The original dataset includes questions about race, gender, income, age, party association, weight, and of course the target variable “voter_category”. Individuals are bucketed into three voter_categories: “Never Vote”, “Sometimes Vote”, “Always Vote”.
Voter apathy is a crux to any functioning democracy, so analysis of this sort is critical to understanding why individuals may choose to not participate, as well as identifying means to increase voter engagement for those “Not Voters” today.
Link to article:
https://projects.fivethirtyeight.com/non-voters-poll-2020-election/
Using the read_csv function, we load the downloaded dataset into R
library("tidyverse")
## ── Attaching packages ─────────────────────────────────────── tidyverse 1.3.1 ──
## ✓ ggplot2 3.3.5 ✓ purrr 0.3.4
## ✓ tibble 3.1.4 ✓ dplyr 1.0.7
## ✓ tidyr 1.1.3 ✓ stringr 1.4.0
## ✓ readr 2.0.1 ✓ forcats 0.5.1
## ── Conflicts ────────────────────────────────────────── tidyverse_conflicts() ──
## x dplyr::filter() masks stats::filter()

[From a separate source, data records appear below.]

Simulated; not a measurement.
{"formula": "ZnV2O6", "space_group": "C2/m", "property": "Seebeck coefficient against doping and temperature", "of": {"carriers": "electrons"}, "method": {"name": "Boltzmann equation at a constant relaxation time, on r²SCAN's bands with spin–orbit coupling", "program": "The DFT code and BoltzTraP2 26.3.1", "known_error": "In our only tests with gaps over 1 eV in r²SCAN, on three oxides and TiCoSb, whose gaps reach 2.2 eV, it fell short of all 14 measured coefficients, typically by a third."}, "notes": ["BoltzTraP2 interpolated the bands from 401 k-points that symmetry leaves distinct, and misses further points near the edges by about 1 meV.", "Each mass is that of one parabolic band with as many electrons and the same conductivity or Seebeck coefficient.", "The values without an axis are for grains of all orientations side by side. In so low a symmetry the axes are the conductivity's principal ones, which are found anew at each doping and temperature.", "While one sign of carrier conducts, the coefficient depends on how the relaxation time changes with energy, and not on its length. The second set of values has scattering in proportion to the density of states, which in doped crystals missed measurements by more, nearly always falling short, and sometimes had the wrong sign.", "Doping only moves the Fermi level in the static crystal's bands, which is crude at 10²¹ per cm³. Phonon drag and polarons are left out, and whether the crystal can be so doped or so heated isn't calculated.", "The remaining notes are on the crystal's structure and ground state.", "A measured crystal that otherwise matches it is reported with a distortion to a lower symmetry, which the calculated one lacks.", "In our tests on thirteen oxides of pentavalent V, the gap in r²SCAN was from 13% narrower than the measured one to 30% wider, and more often wider."], "caution": "Some of these results are doubtful; see the notes after them.", "values": {"net_doping_per_cm3": [1e+18, 1e+19, 1e+20, 1e+21], "seebeck_coefficient_microvolt_per_K": {"300 K": [-781, -583, -385, -194], "600 K": [-860, -661, -463, -267], "900 K": [-892, -694, -496, -297]}, "seebeck_coefficient_with_scattering_by_density_of_states_microvolt_per_K": {"300 K": [-730, -532, -337, -163], "600 K": [-844, -645, -448, -257], "900 K": [-889, -691, -493, -296]}, "seebeck_coefficient_by_axis_microvolt_per_K": {"best conducting": {"300 K": [-792, -594, -396, -207], "600 K": [-871, -673, -475, -278], "900 K": [-900, -702, -504, -305]}, "second": {"300 K": [-754, -555, -357, -161], "600 K": [-817, -619, -421, -224], "900 K": [-857, -659, -461, -264]}, "third": {"300 K": [-776, -578, -380, -189], "600 K": [-851, -652, -454, -258], "900 K": [-882, -684, -485, -287]}}, "conductivity_over_relaxation_time_1e18_per_ohm_m_s": {"300 K": [0.0073, 0.073, 0.73, 6.7], "600 K": [0.006, 0.06, 0.59, 5.8], "900 K": [0.0055, 0.055, 0.55, 5.4]}, "conductivity_over_relaxation_time_by_axis_1e18_per_ohm_m_s": {"best conducting": {"300 K": [0.015, 0.15, 1.4, 14], "600 K": [0.013, 0.13, 1.3, 13], "900 K": [0.013, 0.12, 1.2, 12]}, "second": {"300 K": [0.0054, 0.054, 0.53, 4.6], "600 K": [0.0033, 0.033, 0.32, 3.0], "900 K": [0.0025, 0.025, 0.25, 2.4]}, "third": {"300 K": [0.0021, 0.021, 0.21, 1.9], "600 K": [0.0016, 0.016, 0.16, 1.6], "900 K": [0.0014, 0.014, 0.14, 1.4]}}, "fermi_level_above_the_conduction_band_bottom_eV": {"300 K": [-0.17, -0.12, -0.06, 0.01], "600 K": [-0.4, -0.29, -0.17, -0.04], "900 K": [-0.65, -0.47, -0.29, -0.1]}, "conductivity_mass_in_electron_masses": {"300 K": [3.8, 3.8, 3.9, 4.2], "600 K": [4.7, 4.7, 4.7, 4.9], "900 K": [5.2, 5.2, 5.2, 5.2]}, "seebeck_mass_in_electron_masses": {"300 K": [9.3, 9.3, 9.3, 9.1], "600 K": [8.5, 8.5, 8.5, 8.4], "900 K": [7.3, 7.3, 7.3, 7.2]}, "highest_power_factor_over_relaxation_time_1e10_W_per_m_K2_s": {"300 K": 25, "600 K": 41, "900 K": 48}, "doping_at_that_power_factor_per_cm3": {"300 K": 1e+21, "600 K": 1e+21, "900 K": 1e+21}, "seebeck_coefficient_at_that_power_factor_microvolt_per_K": {"300 K": -194, "600 K": -267, "900 K": -297}, "gap_of_these_bands_eV": 2.62}, "structure": {"cell": {"a": 9.265, "b": 3.478, "c": 6.632, "beta": 110.34}, "sites": [["Zn", "2a", 0, 0, 0], ["V", "4i", 0.1959, 0, 0.6607], ["O", "4i", 0.0379, 0, 0.7276], ["O", "4i", 0.3059, 0, 0.4325], ["O", "4i", 0.3458, 0, 0.8888]], "relaxed_in": "r²SCAN", "starting_structure": "a calculated one from the Materials Project"}, "ground_state": {"method": "r²SCAN", "program": "dft", "energy_above_hull_meV_per_atom": 4, "magnetic_order": "none"}, "notes_on_the_results": {"notes": ["The bands have a gap of 2.62 eV, against a gap of 2.62 eV without spin–orbit coupling.", "Within 0.3 eV of their bottom, the conduction bands have minima at a point near k = (0.52, 0.38, −0.55) (4 valleys), at a point near k = (0.61, 0.46, 0.1) (4 valleys, 0.08 eV higher) and at the zone-boundary point k = (0, 0, 0.5) (one valley, 0.10 eV higher). Here k is in the reciprocal axes of the conventional cell. Valleys with a barrier of under 15 meV between them count as one.", "The highest power factor is sought among the dopings of 10¹⁷ to 10²¹ per cm³ that give the coefficient the carriers' own sign, and leave the Fermi level within 0.5 eV of the gap. At 300, 600 and 900 K it is still rising at one of those limits."]}, "run_times": {"this_property": ["r²SCAN+SOC single point with band energies, 2 runs (9 atoms, 108 k-points): 45 s (bands at 295 k-points) and 58 s (bands at 134 k-points) on 16 vCPUs (AMD EPYC).", "BoltzTraP2, band interpolation and Boltzmann transport (9 atoms, 11 bands, 401 irreducible k-points): 6 s on 4 vCPUs (AMD EPYC).", "BoltzTraP2, band interpolation and search for valleys (9 atoms, 11 bands, 401 irreducible k-points): 2 s on 4 vCPUs (AMD EPYC).", "Together these used 28 vCPU-minutes."]}}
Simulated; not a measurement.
{"formula": "(H3O)In(HPO3)2", "space_group": "P6_3mc", "property": "relaxed structure and formation energy", "method": {"name": "r²SCAN+rVV10", "program": "dft", "known_error": "On layered crystals in our tests, it missed measured formation enthalpies by 0.08 eV per atom and volumes by 1.9% on average. Its competing phases and elements may have used any of our builds. Put on one zero, their energies agreed within 0.13 meV per atom in nine of ten, but about one magnetic run in fifty ended in another state."}, "notes": ["The hull is built from a list of measured and predicted phases of these elements, in the same method. Most of those were relaxed by a learned potential and then loosely by DFT, which in a few left the potential's cell as it was.", "The formation energy leaves out zero-point energy, which matters with so much hydrogen.", "A label such as H1 counts that element's sites, in the structure's order.", "The formation energy is relative to fcc In, H₂ molecules, black P (measured enthalpies usually start from red P or else from white P, which lies higher) and O₂ molecules.", "Our list of phases has no other structure of this formula, so none was compared.", "The gap in r²SCAN+rVV10 is typically 20 to 30% too narrow, by our tests."], "caution": "Some of these results are doubtful; see the notes after them.", "structure": {"cell": {"a": 5.52, "c": 12.239}, "sites": [["In", "2b", "1/3", "2/3", 0], ["H", "2a", 0, 0, 0.0477], ["H", "2b", "1/3", "2/3", 0.7421], ["H", "6c", 0.2346, 0.7654, 0.3335], ["P", "2a", 0, 0, 0.4336], ["P", "2b", "1/3", "2/3", 0.6285], ["O", "2b", "1/3", "2/3", 0.3091], ["O", "6c", 0.1515, 0.8485, 0.8916], ["O", "6c", 0.4858, 0.5142, 0.5941]], "relaxed_in": "r²SCAN+rVV10", "before_relaxation": {"source": "a measured one from the Crystallography Open Database", "space_group": "P6_3mc", "cell": {"a": 5.469, "c": 13.099}, "sites": [["In", "2b", "1/3", "2/3", 0], ["H", "2a", 0, 0, 0.0457], ["H", "2b", "1/3", "2/3", 0.733], ["H", "6c", 0.255, 0.745, 0.3478], ["P", "2a", 0, 0, 0.4391], ["P", "2b", "1/3", "2/3", 0.626], ["O", "2b", "1/3", "2/3", 0.2949], ["O", "6c", 0.1528, 0.8472, 0.9018], ["O", "6c", 0.4872, 0.5128, 0.5969]]}}, "values": {"formation_energy_eV_per_atom": -1.53, "energy_above_hull_meV_per_atom": 55, "cohesive_energy_eV_per_atom": 4.29, "band_gap_eV": 4.74, "gap_is_direct": true, "least_direct_gap_eV": 4.74, "density_g_per_cm3": 3.02, "volume_Å3_per_atom": 10.77, "magnetic_order": "none", "dimensions_of_bonding": 2, "is_polar": true, "nearest_neighbours_Å": {"H–O": 0.99, "H–P": 1.39, "P–O": 1.52, "In–O": 2.08}, "neighbours": {"In": "6 O (3 at 2.08 and 3 at 2.19 Å) [InO₆ octahedron]", "H1 and H2": "1 P at 1.39 to 1.40 Å", "H3": "1 O at 0.99 Å, facing 2 O at 2.09 Å (O–H···O 143°)", "P1 and P2": "1 H at 1.39 to 1.40 Å and 3 O at 1.52 to 1.54 Å", "O1": "3 H at 0.99 Å", "O2 and O3": "1 P at 1.52 to 1.54 Å and 1 In at 2.08 to 2.19 Å (P–O–In 123 to 162°)"}, "lowest_mixture_of_other_formulas": [{"formula": "InPO4·H2O", "space_group": "P-1", "share_of_atoms": 0.6, "formation_energy_eV_per_atom": -1.905, "structure_is_from": "the Materials Project"}, {"formula": "(H3PO4)2·H2O", "space_group": "P2_1/c", "share_of_atoms": 0.281, "formation_energy_eV_per_atom": -1.559, "structure_is_from": "the Materials Project"}, {"formula": "PH3", "space_group": "Pnma", "share_of_atoms": 0.108, "formation_energy_eV_per_atom": -0.027, "structure_is_from": "our own calculations"}, {"formula": "P15H", "space_group": "P-1", "share_of_atoms": 0.011, "formation_energy_eV_per_atom": -0.005, "structure_is_by_analogy": true}], "energy_above_that_mixture_meV_per_atom": 55}, "measured": ["Measured at an unlisted temperature: a = 5.469 Å and c = 13.099 Å (Li et al., Journal of Solid State Chemistry, 2012; COD 1562779). The relaxed volume is 4.8% smaller. In the measured cell, the relaxed fractional coordinates put every atom within 0.24 Å of its measured place.", "Measured: volume 11.31 Å³/atom (293 K, diffraction)."], "notes_on_the_results": {"notes": ["DFT reaches this structure both by itself and after a learned potential has taken the relaxation's first steps. Its relaxation looked for no distortion of lower symmetry, except any that an order of spins or orbitals brings. A separate calculation of its harmonic phonons, in the same method, gave an imaginary mode. That may mean that the crystal would distort at 0 K. These values are for the structure as given.", "Its cell's c ends 7% shorter than in the measured structure from which it began. The calculation leaves out thermal and zero-point expansion.", "Through its 6 O, In shares corners with 6 P. Through its 3 O, each P shares corners with 3 In.", "The strongest bonds, judged by their lengths, form layers and separate H₃O groups, and the shortest contact between those is H–O at 2.09 Å. Between atoms other than H it is O–O at 2.94 Å.", "No moments survive from a start with parallel spins.", "The band gap is direct, at Γ."]}, "run_times": {"relaxation_and_ground_state": ["r²SCAN+rVV10 single point (30 atoms, 32 k-points, spin-polarised): 17 s on 4 vCPUs (AMD EPYC).", "r²SCAN+rVV10 single point (30 atoms, 50 k-points, spin-polarised): 9 s on 16 vCPUs (AMD EPYC).", "r²SCAN+rVV10 relaxation, 4 runs (30 atoms): from 8 s (32 k-points, 2 steps) to 18 s (32 k-points, 9 steps) on 16 vCPUs (AMD EPYC), summing to 47 s.", "r²SCAN+rVV10 single point with band energies (30 atoms, 32 k-points, bands at 36 k-points): 11 s on 16 vCPUs (AMD EPYC).", "r²SCAN+rVV10 single point with band energies (30 atoms, 32 k-points, bands at 3 k-points): 14 s on 4 vCPUs (AMD EPYC).", "Together these used 20 vCPU-minutes."]}}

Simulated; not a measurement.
{"formula": "MgAs2", "space_group": "I4_122", "property": "point defect", "of": {"defect": "Se on As's site"}, "method": {"name": "HSE06 supercell at one k-point, with the atoms held where r²SCAN left them after a search in PBEsol, and corrected for its size", "program": "VASP 6.6.1, with our DFT code for the band gap and the permittivities, and pydefect 0.10.1 for the correction"}, "notes": ["Charges from +1 to −3 were calculated, in a supercell of 48 atoms whose images lie 11.2 Å apart. There, at one mean-value k-point, away from Γ, VASP relaxed 20 defect structures with PBEsol, and then, with r²SCAN, the best at each charge that the defect held. A relaxation stops, often at its first step in the second functional, once it is predicted to gain under 4 meV more in the first or 8 meV in the second, and that gain is counted. One that runs out of steps may have up to 50 meV left. The size correction (after Kumagai and Oba) uses a static permittivity of 12.4 to 14.0 by axis.", "Only the nearest neighbours are listed, so longer bonds may be left out.", "The remaining notes are on the crystal's structure and ground state.", "The gap in r²SCAN is typically 20 to 30% too narrow, by our tests."], "caution": "Some of these results are doubtful; see the notes after them.", "values": {"host_band_gap_eV": 1.49, "stable_charges": [1, 0, -1], "transition_levels": [{"charges": "+1/0", "above_valence_band_eV": 1.36, "below_conduction_band_eV": 0.13}, {"charges": "0/-1", "above_valence_band_eV": 1.45, "below_conduction_band_eV": 0.04}]}, "structure": {"cell": {"a": 7.945, "c": 4.602}, "sites": [["Mg", "4a", 0, 0, 0], ["As", "8f", 0.4432, 0.25, 0.125]], "relaxed_in": "r²SCAN", "starting_structure": "a calculated one from the Alexandria database"}, "ground_state": {"method": "r²SCAN", "program": "our DFT code", "energy_above_hull_meV_per_atom": 46, "magnetic_order": "none"}, "notes_on_the_results": {"notes": ["VASP then ran HSE06 on five of the defect's structures and on the perfect cell, with the atoms held. Those are the states that were stable in r²SCAN or might become so, and the hybrid hasn't tested any other charge. The valence-band top is the perfect cell's highest level, moved by r²SCAN's step from its k-point to the true top, and the gap of 1.5 eV is HSE06's by our DFT code.", "As the Fermi level rises through the gap, the defect's charge goes from +1 to 0, then −1. (+1/0) lies 1.36 eV above the valence-band top and 0.13 eV below the conduction-band bottom. (0/−1) lies 1.45 eV above the valence-band top and 0.04 eV below the conduction-band bottom.", "Counting from the valence-band top, the study from r²SCAN's energies, in the same gap, has (+1/0) at 1.23 eV; (0/−1) at 1.40 eV.", "At a charge of +1, it has 2 As at 2.47 Å and 2 Mg at 2.76 Å, where As had 2 As at 2.46 Å and 2 Mg at 2.67 Å. At a charge of 0, with one unpaired electron and 52% of the atoms' spin on one As, it has 1 As at 2.45 Å and 2 Mg at 2.66 Å, where As had 2 As at 2.46 Å and 2 Mg at 2.67 Å (of which 1 As is now 3.07 Å away). At a charge of −1, it has 1 As at 2.47 Å and 2 Mg at 2.63 Å, where As had 2 As at 2.46 Å and 2 Mg at 2.67 Å (of which 1 As is now 3.50 Å away), and lies 0.4 Å off the site.", "The charge 0 is stable by only 0.04 eV, which is within this method's error, so it may not be stable at all. The level (0/−1) lies so near the conduction-band bottom that the charge −1 may not be stable.", "The remaining notes are on the crystal's structure and ground state.", "Only estimates put some other structures of this formula higher, so one may still be lower. They rest on stored DFT results in our DFT code's r²SCAN+rVV10, shifted by a fit to the scale of our DFT code's r²SCAN. Only the shift depends on structures that a learned potential relaxed."], "on_the_method": {"known_error": "Twenty donors' levels were 0.13 eV from measured ones on average, but the eight deeper than 0.1 eV were 0.3 off and the worst 1.2."}}, "run_times": {"this_property": ["Our DFT code, r²SCAN single point (6 atoms, 81 k-points): 4 s on 4 vCPUs (AMD EPYC 9R45).", "Our DFT code, HSE06 single point with band energies (6 atoms, 6×6×6 k-mesh, bands at 2 k-points): 69 s on 16 vCPUs (Intel Xeon).", "Our DFT code, r²SCAN single point with band energies (6 atoms, 192 k-points, bands at 4 k-points): 9 s on 4 vCPUs (Intel Xeon 6975P-C).", "Our DFT code, r²SCAN DFPT Γ-point phonons, permittivity and Born charges with their ground state (6 atoms, 160 k-points, 640-point k-mesh for the density and further k-points of its own for the field's response): 35 s on 16 vCPUs (AMD EPYC).", "pydefect, finite-size charge corrections, 25 runs: 2 to 3 s each on 4 vCPUs (AMD EPYC), summing to 53 s.", "Its runs, timed or not, include those on the perfect crystal, and the semilocal search for the defect's structures."]}}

## x dplyr::lag() masks stats::lag()
nonvoters = read_csv("nonvoters_data.csv")
## Rows: 5836 Columns: 119
## ── Column specification ────────────────────────────────────────────────────────
## Delimiter: ","
## chr (5): educ, race, gender, income_cat, voter_category
## dbl (114): RespId, weight, Q1, Q2_1, Q2_2, Q2_3, Q2_4, Q2_5, Q2_6, Q2_7, Q2_...
##
## ℹ Use `spec()` to retrieve the full column specification for this data.
## ℹ Specify the column types or set `show_col_types = FALSE` to quiet this message.
This dataset includes over 100 features. 6 of these features are descriptive of the survey respondent, including features like “weight” and “age”. The remaining features include coded responses to questions targeting individuals’ beliefs and personal feelings relating to the electoral process.
To begin my analysis, I chose to focus only on the “descriptive” features to see if there are any correlations between these and the target “voter_category”.
voters_subset = nonvoters[,c("RespId","weight","ppage","educ","race","gender","income_cat","voter_category")]
Certain feature titles are not clear, such as “ppage”. I chose to rename the features for clarity as follows:
new_names <- c("id","weight","age","education","race","gender","income_category","voter_category")
colnames(voters_subset) <- new_names
voters_subset
## # A tibble: 5,836 × 8
## id weight age education race gender income_category voter_category
## <dbl> <dbl> <dbl> <chr> <chr> <chr> <chr> <chr>
## 1 470001 0.752 73 College White Female $75-125k always
## 2 470002 1.03 90 College White Female $125k or more always
## 3 470003 1.08 53 College White Male $125k or more sporadic
## 4 470007 0.682 58 Some college Black Female $40-75k sporadic
## 5 480008 0.991 81 High school… White Male $40-75k always
## 6 480009 1.06 61 High school… White Female $40-75k rarely/never
## 7 480010 1.15 80 High school… White Female $125k or more always
## 8 470008 1.02 68 Some college Other… Female $75-125k always
## 9 470010 0.818 70 College White Male $125k or more always
## 10 470011 1.17 83 Some college White Male $125k or more always
## # … with 5,826 more rows
Of the descriptive features selected for this analysis, two are Ordinal and as such I decided to convert these features to Factors.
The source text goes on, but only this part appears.